# Activity list
**1)** State whether each statement agrees with the text on Wasta below, answering yes or no and quoting the deciding words: (a) receiving Wasta predicts a lower level of risk-taking; (b) entrepreneurs in the Central Region showed a positive and significant relationship with autonomy; (c) the relationship with autonomy was positive in the Western Region.
**2)** According to the text on Wasta, which authors stress that more networking will lead to increased risk-taking?

━━━ Excerpt provided

Secondly, the results show that the relationship between Wasta activities and the entrepreneurial orientation ‘autonomy’ is significant with a positive relationship. This finding broadly supports the work of Canavesio and Martinez (2007) in this area, linking networking with autonomy, and Elo’s (2005) work, which suggested that networking could lead firms to be dependent. This result may be explained by the fact that when entrepreneurs receive Wasta and compensate the providers for this favor, this might make the entrepreneurs feel that Wasta providers will not wait for any reward or exchange. In other words, it was like a completed deal between two parties. The entrepreneurs in the Central Region also showed a positive and significant relationship with autonomy, while the Western Region found it to be negatively significant.

Thirdly, the finding of the relationship between Wasta practices and the third EO, ‘risk-taking,’ revealed that receiving Wasta activities predicts a higher level of risk-taking. This finding is consistent with that of Motoyama and Knowlton (2017), who stress that having more networking will lead to increased risk-taking. An interpretation of this can be that having spread networks will motivate entrepreneurs to take higher risks and give them some courage to do so. In other words, when entrepreneurs own wide connections, particularly in different organizations, they might think that if something serious were to happen, those connections would be there to support them. Like Autonoma, entrepreneurs in the Central Region showed a positive and significant relationship, unlike the ones in the Western Region.

━━━━━━
━━━ Given entries

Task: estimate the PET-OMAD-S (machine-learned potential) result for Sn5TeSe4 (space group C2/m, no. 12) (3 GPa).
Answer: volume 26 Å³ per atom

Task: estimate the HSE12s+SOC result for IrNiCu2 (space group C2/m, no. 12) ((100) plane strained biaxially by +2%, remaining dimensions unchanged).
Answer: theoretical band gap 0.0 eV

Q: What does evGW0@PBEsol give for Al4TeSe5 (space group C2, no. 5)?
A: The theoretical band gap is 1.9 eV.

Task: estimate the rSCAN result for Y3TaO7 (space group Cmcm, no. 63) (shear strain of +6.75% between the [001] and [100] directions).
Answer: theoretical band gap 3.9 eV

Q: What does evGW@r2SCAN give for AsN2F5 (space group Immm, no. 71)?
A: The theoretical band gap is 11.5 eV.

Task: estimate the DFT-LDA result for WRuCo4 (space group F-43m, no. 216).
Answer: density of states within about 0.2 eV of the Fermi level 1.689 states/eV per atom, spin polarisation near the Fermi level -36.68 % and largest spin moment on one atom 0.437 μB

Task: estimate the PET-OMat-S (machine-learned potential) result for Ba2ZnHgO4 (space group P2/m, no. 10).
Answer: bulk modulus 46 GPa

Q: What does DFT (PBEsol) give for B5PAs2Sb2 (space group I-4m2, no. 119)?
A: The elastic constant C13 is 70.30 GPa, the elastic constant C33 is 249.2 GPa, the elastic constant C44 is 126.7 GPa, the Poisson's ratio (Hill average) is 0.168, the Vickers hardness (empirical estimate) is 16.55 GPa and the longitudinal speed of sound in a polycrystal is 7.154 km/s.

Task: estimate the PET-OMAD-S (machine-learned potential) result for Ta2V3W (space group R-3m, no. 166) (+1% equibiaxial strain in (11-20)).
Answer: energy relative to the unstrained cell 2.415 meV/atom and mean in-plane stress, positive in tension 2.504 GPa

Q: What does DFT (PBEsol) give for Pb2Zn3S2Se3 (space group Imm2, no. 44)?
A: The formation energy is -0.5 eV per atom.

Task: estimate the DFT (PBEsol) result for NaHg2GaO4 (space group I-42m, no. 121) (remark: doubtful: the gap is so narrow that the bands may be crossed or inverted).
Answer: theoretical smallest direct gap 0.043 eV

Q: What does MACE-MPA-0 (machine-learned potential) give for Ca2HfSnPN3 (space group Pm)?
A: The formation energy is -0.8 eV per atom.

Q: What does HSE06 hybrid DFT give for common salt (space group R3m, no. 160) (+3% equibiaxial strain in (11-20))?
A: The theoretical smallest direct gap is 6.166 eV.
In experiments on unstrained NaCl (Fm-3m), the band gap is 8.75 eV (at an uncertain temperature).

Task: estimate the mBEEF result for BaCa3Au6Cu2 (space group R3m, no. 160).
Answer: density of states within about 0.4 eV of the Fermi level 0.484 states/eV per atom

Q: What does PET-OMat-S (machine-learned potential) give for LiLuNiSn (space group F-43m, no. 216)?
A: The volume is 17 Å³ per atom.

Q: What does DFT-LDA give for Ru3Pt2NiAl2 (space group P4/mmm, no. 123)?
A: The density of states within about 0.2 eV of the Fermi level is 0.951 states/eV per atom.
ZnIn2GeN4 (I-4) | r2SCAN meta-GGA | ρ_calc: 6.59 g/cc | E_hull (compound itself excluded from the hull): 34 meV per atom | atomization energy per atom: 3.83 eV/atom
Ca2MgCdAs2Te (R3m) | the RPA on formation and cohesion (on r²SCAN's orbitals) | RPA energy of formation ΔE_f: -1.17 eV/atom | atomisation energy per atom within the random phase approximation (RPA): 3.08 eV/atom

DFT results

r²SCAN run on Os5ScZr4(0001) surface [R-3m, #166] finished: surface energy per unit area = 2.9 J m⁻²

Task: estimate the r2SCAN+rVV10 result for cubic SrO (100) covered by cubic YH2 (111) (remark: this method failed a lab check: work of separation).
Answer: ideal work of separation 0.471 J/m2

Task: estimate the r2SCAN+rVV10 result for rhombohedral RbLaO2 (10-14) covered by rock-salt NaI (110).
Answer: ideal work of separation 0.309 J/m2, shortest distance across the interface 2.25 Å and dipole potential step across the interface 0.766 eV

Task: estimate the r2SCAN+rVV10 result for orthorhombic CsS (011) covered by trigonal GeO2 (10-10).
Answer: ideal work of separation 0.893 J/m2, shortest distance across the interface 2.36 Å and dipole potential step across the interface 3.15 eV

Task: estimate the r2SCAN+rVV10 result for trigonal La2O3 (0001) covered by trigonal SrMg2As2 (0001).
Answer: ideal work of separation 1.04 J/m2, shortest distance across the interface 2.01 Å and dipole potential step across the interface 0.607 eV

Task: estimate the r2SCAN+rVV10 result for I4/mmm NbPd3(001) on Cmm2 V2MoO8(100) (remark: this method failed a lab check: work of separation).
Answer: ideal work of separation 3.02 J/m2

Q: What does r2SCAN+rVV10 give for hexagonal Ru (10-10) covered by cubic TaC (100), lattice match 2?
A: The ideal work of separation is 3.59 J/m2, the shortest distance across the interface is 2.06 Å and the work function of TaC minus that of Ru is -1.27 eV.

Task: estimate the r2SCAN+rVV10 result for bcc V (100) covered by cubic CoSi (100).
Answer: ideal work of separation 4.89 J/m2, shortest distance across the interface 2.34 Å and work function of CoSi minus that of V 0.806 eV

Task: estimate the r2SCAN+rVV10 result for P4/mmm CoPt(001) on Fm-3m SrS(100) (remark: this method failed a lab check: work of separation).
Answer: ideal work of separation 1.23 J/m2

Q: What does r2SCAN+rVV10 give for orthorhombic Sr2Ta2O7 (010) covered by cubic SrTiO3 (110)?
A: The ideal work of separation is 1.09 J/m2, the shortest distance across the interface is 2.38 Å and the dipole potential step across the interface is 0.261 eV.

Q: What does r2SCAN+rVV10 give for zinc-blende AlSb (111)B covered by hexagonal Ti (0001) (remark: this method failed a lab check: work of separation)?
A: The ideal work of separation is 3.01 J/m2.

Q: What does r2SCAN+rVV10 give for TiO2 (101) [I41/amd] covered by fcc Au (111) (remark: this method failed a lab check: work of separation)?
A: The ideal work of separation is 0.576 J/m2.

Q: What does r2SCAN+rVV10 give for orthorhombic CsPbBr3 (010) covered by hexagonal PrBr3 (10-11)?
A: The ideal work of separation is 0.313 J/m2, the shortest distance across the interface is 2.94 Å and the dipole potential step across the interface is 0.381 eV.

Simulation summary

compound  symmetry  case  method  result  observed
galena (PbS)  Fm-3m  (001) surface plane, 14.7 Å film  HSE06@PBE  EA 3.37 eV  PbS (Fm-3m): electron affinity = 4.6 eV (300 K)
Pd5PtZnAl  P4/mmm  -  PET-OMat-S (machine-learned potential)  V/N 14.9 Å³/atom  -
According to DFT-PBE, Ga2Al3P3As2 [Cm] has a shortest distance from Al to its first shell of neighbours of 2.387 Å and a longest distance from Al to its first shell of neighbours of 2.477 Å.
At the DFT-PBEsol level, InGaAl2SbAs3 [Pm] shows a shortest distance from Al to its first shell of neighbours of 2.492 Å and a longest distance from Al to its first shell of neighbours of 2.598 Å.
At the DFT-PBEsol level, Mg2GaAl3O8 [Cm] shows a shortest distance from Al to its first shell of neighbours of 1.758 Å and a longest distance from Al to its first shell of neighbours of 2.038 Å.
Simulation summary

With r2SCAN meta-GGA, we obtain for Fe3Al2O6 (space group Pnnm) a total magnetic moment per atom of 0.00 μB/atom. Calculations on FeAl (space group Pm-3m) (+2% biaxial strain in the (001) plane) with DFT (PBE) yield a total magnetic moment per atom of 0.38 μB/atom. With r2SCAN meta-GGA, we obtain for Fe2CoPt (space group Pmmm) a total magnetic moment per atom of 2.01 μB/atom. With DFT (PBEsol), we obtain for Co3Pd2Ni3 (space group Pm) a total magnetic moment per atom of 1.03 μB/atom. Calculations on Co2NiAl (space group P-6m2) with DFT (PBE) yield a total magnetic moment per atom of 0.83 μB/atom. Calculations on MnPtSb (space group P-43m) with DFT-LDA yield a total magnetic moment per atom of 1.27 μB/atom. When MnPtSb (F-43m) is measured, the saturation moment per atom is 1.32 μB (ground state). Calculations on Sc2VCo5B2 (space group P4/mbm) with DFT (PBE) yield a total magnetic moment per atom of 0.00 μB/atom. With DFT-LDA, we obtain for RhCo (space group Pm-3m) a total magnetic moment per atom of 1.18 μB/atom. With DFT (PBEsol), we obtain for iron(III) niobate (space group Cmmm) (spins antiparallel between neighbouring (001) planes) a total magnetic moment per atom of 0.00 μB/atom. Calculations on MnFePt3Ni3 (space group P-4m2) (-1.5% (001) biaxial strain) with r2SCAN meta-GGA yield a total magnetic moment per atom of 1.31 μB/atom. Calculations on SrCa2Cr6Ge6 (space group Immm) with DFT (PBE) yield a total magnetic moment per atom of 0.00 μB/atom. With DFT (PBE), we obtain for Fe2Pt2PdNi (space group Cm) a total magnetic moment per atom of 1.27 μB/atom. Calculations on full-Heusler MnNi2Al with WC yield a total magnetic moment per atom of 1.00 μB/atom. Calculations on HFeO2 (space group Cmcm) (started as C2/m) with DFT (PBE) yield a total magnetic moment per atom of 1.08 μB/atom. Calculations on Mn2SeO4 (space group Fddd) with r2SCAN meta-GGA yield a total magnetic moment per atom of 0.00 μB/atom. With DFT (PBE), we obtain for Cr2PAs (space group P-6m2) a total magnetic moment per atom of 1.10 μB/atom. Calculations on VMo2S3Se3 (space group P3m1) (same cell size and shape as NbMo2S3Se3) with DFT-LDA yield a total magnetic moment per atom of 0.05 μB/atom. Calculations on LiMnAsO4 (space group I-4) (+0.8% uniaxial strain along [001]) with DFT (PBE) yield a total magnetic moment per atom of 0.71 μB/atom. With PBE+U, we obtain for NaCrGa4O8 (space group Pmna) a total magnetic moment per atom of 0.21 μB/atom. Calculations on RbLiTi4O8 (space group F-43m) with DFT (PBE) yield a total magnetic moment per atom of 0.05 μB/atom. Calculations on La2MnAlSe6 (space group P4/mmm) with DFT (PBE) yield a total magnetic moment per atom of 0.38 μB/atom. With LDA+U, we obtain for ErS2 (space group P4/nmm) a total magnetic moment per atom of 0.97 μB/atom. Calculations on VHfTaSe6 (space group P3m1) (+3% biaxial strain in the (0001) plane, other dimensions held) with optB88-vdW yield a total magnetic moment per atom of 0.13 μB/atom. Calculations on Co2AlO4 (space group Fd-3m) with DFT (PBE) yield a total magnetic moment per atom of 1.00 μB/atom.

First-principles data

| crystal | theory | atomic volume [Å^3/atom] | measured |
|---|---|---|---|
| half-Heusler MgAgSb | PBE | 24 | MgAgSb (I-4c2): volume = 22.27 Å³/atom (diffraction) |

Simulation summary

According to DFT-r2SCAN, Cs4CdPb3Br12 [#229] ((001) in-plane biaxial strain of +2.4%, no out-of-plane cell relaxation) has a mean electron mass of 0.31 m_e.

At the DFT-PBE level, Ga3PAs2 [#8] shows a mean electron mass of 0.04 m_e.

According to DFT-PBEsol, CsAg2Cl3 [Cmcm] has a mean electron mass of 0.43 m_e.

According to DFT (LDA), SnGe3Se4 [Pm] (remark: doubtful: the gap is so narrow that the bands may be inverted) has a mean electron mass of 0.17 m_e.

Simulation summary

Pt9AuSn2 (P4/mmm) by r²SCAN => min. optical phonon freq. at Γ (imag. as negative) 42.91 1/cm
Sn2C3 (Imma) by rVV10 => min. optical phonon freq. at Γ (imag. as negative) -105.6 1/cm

━━━━━━

# Results
**1)**
(a) No: "receiving Wasta activities predicts a higher level of risk-taking".
(b) Yes: "The entrepreneurs in the Central Region also showed a positive and significant relationship with autonomy".
(c) No: "the Western Region found it to be negatively significant".

**2)** Motoyama and Knowlton (2017).